The syntax for getting the indices into pymc could be something like this:
# The index dimensions are called Coordinates in xarray.
# The arrays can be any pandas index, or something that can be
# converted to one.
coords = {
'subject': ['Peter', 'Hans'],
'time': [Timestamp('2017-01-20'), Timestamp('2017-01-21')],
'treatment': ['sorafenib', 'whatever']
}
# We pass the coordinates to the model constructor, so that they are
# shared between all variables in the model.
with pm.Model(coords=coords) as model:
intercept = pm.Flat('intercept')
sd = pm.HalfStudentT('subject_sd', nu=3, sd=2)
# Instead of specifying the shape of the variable, we specify
# the name of the coordinate. It can then infer the shape on its own.
a = pm.Normal('subject_mu', sd=sd, mu=0, dims='subject')
effect_sd = pm.HalfStudentT('effect_sd', nu=3, sd=2)
effect = pm.Normal('effect', sd=effect_sd, dims='treatment')
interaction_sd = pm.HalfCauchy('interaction_sd', beta=1)
# We can use more than one dimension.
interaction = pm.Normal('interaction', mu=0, sd=day_sd,
dims=('time', 'treatment'))
During sampling we would add two more coordinates: sample
and chain
.
To get a feeling about how such a trace could be used, you can use this
function to convert a normal trace to an xarray Dataset:
def to_xarray(trace, coords, dims):
"""Convert a pymc3 trace to an xarray dataset.
Parameters
----------
trace : pymc3 trace
coords : dict
A dictionary containing the values that are used as index.
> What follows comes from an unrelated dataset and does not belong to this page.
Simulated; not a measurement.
{"formula": "Rb4Ge(P2Se6)2", "space_group": "Pca2_1", "property": "relaxed structure and ground state", "method": {"name": "r²SCAN+D4", "program": "dft", "in_general": "The crystal is relaxed with density functional theory in a plane-wave PAW code, using r²SCAN+D4, with spin. That is r²SCAN, a meta-GGA functional, with the D4 correction for dispersion forces. DFT starts from a learned potential's guess (PET-MAD or PET-OMat) where that lies near the starting structure, and from the starting structure too where the guess goes far. A few collinear magnetic orders are tried wherever a moment survives, and the relaxation keeps the starting symmetry unless such an order lowers it. All this is at 0 K, for perfectly ordered crystals, without zero-point energy, spin–orbit coupling or a Hubbard U. D4 adds an attraction between pairs of atoms, whose strength goes by their elements, their numbers of neighbours and their estimated charges, and a term for triples. For many elements the pairs' strength can change abruptly with the number of neighbours, which put steps of up to 40 meV per atom in the energies of their measured crystals as we scaled the cells. Such steps turned up with Be, Na, Mg, K, Ca, Cr, Mn, Fe, Co, Ni, Rb, Sr, Tc, Ru, Pd, In, Sn, Cs, Ba, Eu, Re, Os, Tl and Pb, though seldom with some of them. Smaller ones, of up to about 7 meV per atom, also turned up with some of the other elements, most often Mo and W."}, "notes": ["The dispersion term of r²SCAN+D4 can change abruptly with an atom's number of neighbours. As we scaled measured crystals' cells, this put steps of up to 11 meV per atom in the energies of some with Rb. We didn't check this crystal or its elements' references for such a step. One could make its cell and energy wrong."], "values": {"volume_Å3_per_atom": 30.45, "density_g_per_cm3": 3.86, "formation_energy_eV_per_atom": -0.648, "band_gap_eV": 1.75, "least_direct_gap_eV": 1.75, "magnetic_order": "none"}, "structure": {"cell": {"a": 14.243, "b": 7.358, "c": 24.406}, "sites": [["Rb", "4a", 0.0296, 0.2049, 0], ["Rb", "4a", 0.1229, 0.3157, 0.4002], ["Rb", "4a", 0.1643, 0.6979, 0.127], ["Rb", "4a", 0.1771, 0.6836, 0.7737], ["Ge", "4a", 0.081, 0.1536, 0.6934], ["P", "4a", 0.0496, 0.7527, 0.3055], ["P", "4a", 0.0959, 0.1921, 0.8413], ["P", "4a", 0.1076, 0.3591, 0.5616], ["P", "4a", 0.212, 0.1305, 0.5759], ["Se", "4a", 0.0147, 0.7326, 0.0187], ["Se", "4a", 0.0554, 0.966, 0.2362], ["Se", "4a", 0.0602, 0.4879, 0.2686], ["Se", "4a", 0.0676, 0.4436, 0.6499], ["Se", "4a", 0.0934, 0.9347, 0.8809], ["Se", "4a", 0.1156, 0.932, 0.626], ["Se", "4a", 0.1331, 0.426, 0.8887], ["Se", "4a", 0.1495, 0.8212, 0.3668], ["Se", "4a", 0.1755, 0.2169, 0.1281], ["Se", "4a", 0.1835, 0.5798, 0.5255], ["Se", "4a", 0.1941, 0.1896, 0.7642], ["Se", "4a", 0.244, 0.0161, 0.4984]], "relaxed_in": "r²SCAN+D4", "starting_structure": "a measured one from the Crystallography Open Database", "before_relaxation": {"space_group": "Pca2_1", "cell": {"a": 14.188, "b": 7.357, "c": 24.291}, "sites": [["Rb", "4a", 0.0294, 0.2111, 0], ["Rb", "4a", 0.1237, 0.3074, 0.3995], ["Rb", "4a", 0.1662, 0.6952, 0.1264], ["Rb", "4a", 0.1766, 0.6883, 0.7736], ["Ge", "4a", 0.08, 0.1574, 0.6939], ["P", "4a", 0.0488, 0.7488, 0.3057], ["P", "4a", 0.096, 0.1982, 0.841], ["P", "4a", 0.108, 0.3542, 0.5614], ["P", "4a", 0.2109, 0.1284, 0.5774], ["Se", "4a", 0.0144, 0.7388, 0.0187], ["Se", "4a", 0.0558, 0.9624, 0.2372], ["Se", "4a", 0.0603, 0.4869, 0.2678], ["Se", "4a", 0.0669, 0.4436, 0.649], ["Se", "4a", 0.0948, 0.941, 0.881], ["Se", "4a", 0.1139, 0.9334, 0.6271], ["Se", "4a", 0.1322, 0.4314, 0.8887], ["Se", "4a", 0.1488, 0.8162, 0.3677], ["Se", "4a", 0.1784, 0.2152, 0.1311], ["Se", "4a", 0.1843, 0.5721, 0.5247], ["Se", "4a", 0.1934, 0.1947, 0.7644], ["Se", "4a", 0.2451, 0.0124, 0.5003]]}}, "measured": ["The calculation began from the structure of COD 4119042 (Morris et al., Journal of the American Chemical Society, 2012, doi:10.1021/ja309386e)."], "notes_on_the_results": {"notes": ["Relaxed Rb₄Ge(P₂Se₆)₂: space group Pca2_1, 84 atoms in the primitive cell, 30.45 Å³ per atom, 3.86 g/cm³", "Neighbours: Rb1 has 10 Se at 3.48 to 4.22 Å [1 more Se at 4.69 Å]. Rb2 has 9 Se at 3.51 to 4.12 Å [1 more Se at 4.32 Å]. Rb3 has 9 Se at 3.40 to 4.13 Å and 1 Ge at 4.00 Å [1 more Se at 4.29 Å]. Rb4 has 10 Se at 3.42 to 4.30 Å, 1 Ge at 4.20 Å and 1 Rb at 4.23 Å [1 more Se at 4.43 Å]. Ge has 4 Se (1 at 2.37, 2 at 2.38 and 1 at 2.39 Å) [GeSe₄ tetrahedron, angles 103 to 117°]. P1, P2, P3 and P4 have 3 Se at 2.12 to 2.35 Å and 1 P at 2.27 to 2.29 Å. Se1 and Se8 have 1 P at 2.13 to 2.14 Å and 4 Rb at 3.40 to 4.14 Å. Se2 has 1 P at 2.31 Å, 1 Ge at 2.38 Å (P–Se–Ge 92°) and 2 Rb at 3.66 and 4.30 Å. Se3 has 1 P at 2.15 Å and 4 Rb at 3.57 to 4.07 Å. Se4 and Se11 have 1 P at 2.31 to 2.34 Å, 1 Ge at 2.38 to 2.39 Å (P–Se–Ge 99 to 100°) and 2 Rb at 3.51 to 3.83 Å. Se5, Se9 and Se10 have 1 P at 2.13 to 2.14 Å and 3 Rb at 3.40 to 3.82 Å. Se6 has 1 P at 2.35 Å, 1 Ge at 2.37 Å (P–Se–Ge 93°) and 3 Rb (1 at 3.58, 1 at 3.84 and 1 at 4.14 Å). Se7 has 1 P at 2.14 Å and 4 Rb (3 at 3.45 to 3.58 and 1 at 4.12 Å). Se12 has 1 P at 2.12 Å and 4 Rb (2 at 3.51 to 3.68 and 2 at 4.13 to 4.22 Å). The shortest Rb–P distance is 3.85 Å.", "DFT ends in this structure both from the starting structure and from a learned potential's guess.", "Formation energy: −0.648 eV per atom, from bcc Rb (space group Im-3m), Ge (space group Fd-3m), black P (space group Cmce; measured enthalpies usually start from red P or else from white P, which lies higher) and trigonal Se (space group P3_121).", "Magnetism: no moments survive from a start with parallel spins.", "Band gap (r²SCAN+D4): 1.75 eV, direct, at a point near k = (0, 0.25, 0). The valence bands are as high at Γ, to within 0.01 eV. Here k is in the reciprocal axes of the conventional cell."]}, "run_times": {"this_calculation": ["The learned potential PET-MAD, first guess at the structure, which DFT may not use (84 atoms): 20 s on 4 vCPUs (AMD EPYC).", "r²SCAN+D4 single point, 3 runs (84 atoms): from 74 s (16 k-points) to 2.4 min (6 k-points, spin-polarised) on 16 vCPUs, summing to 5.4 min.", "r²SCAN+D4 relaxation, 2 runs (84 atoms): 74 s (4 k-points, 6 steps) and 2.2 min (6 k-points, 8 steps) on 16 vCPUs (AMD EPYC).", "r²SCAN+D4 single point with band energies, 3 runs (84 atoms, 6 k-points): from 2.6 min (bands at 20 k-points) to 5.2 min (bands at 49 k-points) on 16 vCPUs (AMD EPYC), summing to 11 min.", "Together these used 5.3 vCPU-hours."]}}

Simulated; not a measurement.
{"property": "migration barrier, by several methods", "host": "ZnO", "host_structure": "wurtzite", "defect": "interstitial B", "charge": 3, "unpaired_electrons": 0, "definition": "The highest point of the lowest path that was found on which the guest can travel without end in at least one direction, counted from the defect's lowest form (a form is a relaxed local minimum), at a fixed charge and spin. As for diffusion in equilibrium, the path needn't pass through that form, though a guest that starts there has to get out of it first. The guest may take a host atom's site while that atom stays beside it (within 3.3 Å for the lowest form, unless the path has a lower one, and about 4.7 Å on the way, or 0.3 Å more in the larger cell). It leaves out the energy to form the defect, and any trapping at others. That path is r²SCAN's, for travel within the (0 0 1) plane. A rough first look in r²SCAN tried the charges +3, +1 and −1, and set aside −1, for which it had no lowest form that held its carriers. This one was taken as the lowest of the rest over part of the gap. It needn't be the stable one at a given Fermi level.", "in_every_method": "The structures are r²SCAN's, in fixed supercells on the host's r²SCAN lattice, and the other methods' values are at those. A method shares the doubts of those that it builds on. There is no zero-point, thermal or spin–orbit term, and the two functionals have no added dispersion term. The values are for supercells with no spin polarisation, and a state with opposite moments on two parts of the defect can be lower. A charged cell has a uniform background, and no correction, which would nearly cancel in a barrier.", "check_against_measurements": "The only measured barriers of interstitials in oxides were of H, Li and He in TiO₂, SnO₂ and In₂O₃. The methods agreed far better with each other than with those. The search can miss a lower form or path, which no later method would mend, and a measured barrier can include trapping or be along a harder direction.", "methods": [{"method": "r²SCAN", "program": "dft", "how": "Plane-wave PAW DFT, on the host's r²SCAN lattice, with the supercell fixed and all atoms free. Forms were relaxed from many starts and joined by climbing-image elastic bands, in r²SCAN at 420 eV, in 96 sites with one mean-value k-point. The search then went on from its low forms and hops in 300 sites with one mean-value k-point. In all it took 127 relaxations and 102 bands in r²SCAN. r²SCAN's barrier is from single points on the deciding structures, at 520 eV with 2×2×2 k-points. Those runs were made earlier, and aren't among the times below.", "known_error": "It missed 5 measured barriers in oxides by 0.42 eV on average (at worst 1.16 too low).", "barrier_eV": 1.18}, {"method": "HSE06", "program": "dft", "how": "r²SCAN's value, plus the change from r²SCAN to HSE06 in self-consistent single points, in 96 sites at 520 eV with one mean-value k-point.", "known_error": "It missed 5 measured barriers in oxides by 0.44 eV on average (at worst 1.17 too low).", "barrier_eV": 1.22}, {"method": "RPA+ on r²SCAN's orbitals", "program": "dft", "how": "r²SCAN's value, plus the change from r²SCAN to exact exchange with random-phase correlation and a local short-range correction, evaluated once on r²SCAN's orbitals. That is for the whole cell of 96 sites at 500 eV, without the cores' correlation, at the one k-point (½, ½, 0).", "known_error": "It missed 5 measured barriers in oxides by 0.47 eV on average (at worst 1.16 too low). Another k-point moved its change by up to 0.24 eV in a test with a small gap, and by 0.03 or less in four others.", "barrier_eV": 1.21, "each_run_with_its_scf": ["33.7 minutes on 32 vCPUs, with 29 GiB", "32.3 minutes on 32 vCPUs, with 28 GiB"]}, {"method": "RPA+ on HSE06's orbitals", "program": "dft", "how": "HSE06's value, plus the change from HSE06 to exact exchange with random-phase correlation and a local short-range correction, evaluated once on HSE06's orbitals. That is for the whole cell of 96 sites at 500 eV, without the cores' correlation, at the one k-point (½, ½, 0).", "known_error": "It missed 5 measured barriers in oxides by 0.47 eV on average (at worst 1.16 too low). Other k-points moved its change by up to 0.05 eV in five hops in Si and Ge.", "barrier_eV": 1.22, "each_run_with_its_scf": ["41.2 minutes on 32 vCPUs, with 37 GiB", "43.3 minutes on 32 vCPUs, with 37 GiB"]}, {"method": "CCSD(T) embedded in RPA+", "program": "dft", "how": "The value in RPA+ on HSE06's orbitals, plus the change when coupled cluster with singles, doubles and perturbative triples replaces it for a region around the defect, in the same cell and at the same k-point. It keeps about 8 to 11 virtual natural orbitals for each occupied one, with an MP2 correction for more. The rest of the crystal stays in RPA+.", "known_error": "It missed 5 measured barriers in oxides by 0.46 eV on average (at worst 1.13 too low). A larger region or more virtual orbitals moved it by up to 0.03 eV in five simple closed-shell hops.", "why_null": "It wasn't run, since a region of whole shells, with all the nearest neighbours of the atoms that change, would have over about 48 occupied orbitals, the limit that was set for these machines' memory.", "barrier_eV": null}], "structures": {"about": "r²SCAN's places in the smaller cell, in Å, of the atoms near the change, at the minimum and then at the saddle, where like atoms are paired by nearness. The saddle needn't lie beside the minimum, so the arrows needn't show a single hop, and an atom's periodic image may be nearer to the guest than the place that is shown.", "unit_cell_ang": [[3.235, 0.0, 0.0], [-1.618, 2.802, 0.0], [0.0, 0.0, 5.211]], "supercell_ang": [[0.0, 0.0, 10.422], [0.0, 11.207, 0.0], [-9.705, -5.603, 0.0]], "atoms": ["B 0.00 0.00 0.00 → 0.49 -0.28 -0.19", "O 1.63 -0.94 -2.52 → 1.38 -0.80 -1.94", "O -1.20 0.69 0.05 → -0.76 0.44 -0.25", "O 1.20 0.70 0.05 → 1.54 0.55 0.28", "O 0.00 -1.39 0.05 → 0.29 -1.61 0.29", "Zn 1.92 -1.11 0.93 → 2.10 -1.21 1.26", "O 3.34 -1.92 0.04 → 3.42 -1.97 0.18", "O 1.64 -0.94 2.78 → 1.68 -0.97 3.09", "Zn 0.00 -1.88 -2.06 → -0.10 -1.93 -2.32", "Zn 1.63 0.94 -2.06 → 1.63 1.05 -2.29", "Zn 3.25 -1.88 -1.94 → 3.13 -1.81 -1.78", "Zn 1.63 -0.94 -4.52 → 1.62 -0.93 -4.82", "Zn -1.63 0.95 -2.06 → -1.58 0.91 -2.05", "Zn -1.93 -1.10 0.93 → -1.68 -1.06 0.81", "Zn -0.01 2.22 0.92 → 0.08 1.99 0.81", "Zn 0.00 -3.93 0.79 → 0.06 -3.73 0.72", "Zn 3.41 1.98 0.79 → 3.27 1.82 0.73", "Zn -3.43 1.99 0.79 → -3.54 2.05 0.84", "Zn 3.30 -1.90 3.40 → 3.42 -1.98 3.51", "O 0.00 1.89 -2.52 → -0.03 1.95 -2.60", "O -1.63 -0.94 -2.52 → -1.71 -0.95 -2.60", "Zn 3.27 -3.78 0.72 → 3.27 -3.86 0.74", "Zn 4.91 -0.94 0.72 → 4.98 -0.90 0.75", "Zn 1.62 0.94 3.39 → 1.62 1.00 3.40", "Zn 0.00 -1.87 3.39 → -0.05 -1.90 3.40", "O 4.86 -0.94 2.68 → 4.88 -0.95 2.72", "O 3.25 -3.73 2.68 → 3.27 -3.75 2.72", "O 0.00 -1.86 -5.08 → -0.03 -1.88 -5.01", "O -1.64 -0.94 2.78 → -1.63 -0.94 2.73", "O 3.25 -1.87 -5.09 → 3.26 -1.88 -4.97", "O 0.00 1.90 2.78 → 0.00 1.88 2.72", "O 1.62 0.95 -5.08 → 1.62 0.98 -5.01", "O 0.00 -3.70 2.69 → 0.02 -3.71 2.68", "O 3.21 1.86 2.68 → 3.22 1.84 2.68", "O 4.86 -0.93 -2.52 → 4.78 -0.95 -2.44", "O 3.24 -3.74 -2.52 → 3.21 -3.67 -2.44", "O 3.24 1.88 -2.50 → 3.28 1.90 -2.53", "O 0.00 -3.74 -2.49 → -0.01 -3.79 -2.53"]}, "run_times": ["r²SCAN single point, in the DFT code, 2 runs (97 atoms): 10 to 11 s each on 16 vCPUs (AMD EPYC).", "HSE06 single point, in the DFT code, 2 runs (97 atoms): 73 to 74 s each on 16 vCPUs (AMD EPYC).", "RPA+ single point on r²SCAN's orbitals, in the DFT code, 2 runs (97 atoms): 1,938 to 2,025 s each on 32 vCPUs (AMD EPYC).", "RPA+ single point on HSE06's orbitals, in the DFT code, 2 runs (97 atoms): 2,474 to 2,598 s each on 32 vCPUs (AMD EPYC)."]}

The key
is the name of the dimension, the values are the index values.
dims : dict[str, Tuple(str)]
A mapping from pymc3 variables to a tuple corresponding to
the shape of the variable, where the elements of the tuples are
the names of the coordinate dimensions.
Example
-------
::
coords = {
'subject': ['Peter', 'Hans'],
'time': [Timestamp('2017-01-20'), Timestamp('2017-01-21')],
'treatment': ['sorafenib', 'whatever']
}
dims = {
'subject_mu': ('subject',),
'effect': ('treatment',),
'interaction': ('time', 'treatment'),
}
"""
coords = coords.copy()
coords['sample'] = list(range(len(trace)))
coords['chain'] = list(range(trace.nchains))
coords_ = {}
for key, vals in coords.items():
coords_[key] = xr.IndexVariable((key,), data=vals)
coords = coords_
data = xr.Dataset(coords=coords)
for key in trace.varnames:
if key.endswith('_'):
continue
dims_str = ('chain', 'sample')
if key in dims:
dims_str = dims_str + dims[key]
vals = trace.get_values(key, combine=False, squeeze=False)
vals = np.array(vals)
data[key] = xr.DataArray(vals, {v: coords[v] for v in dims_str}, dims=dims_str)
return data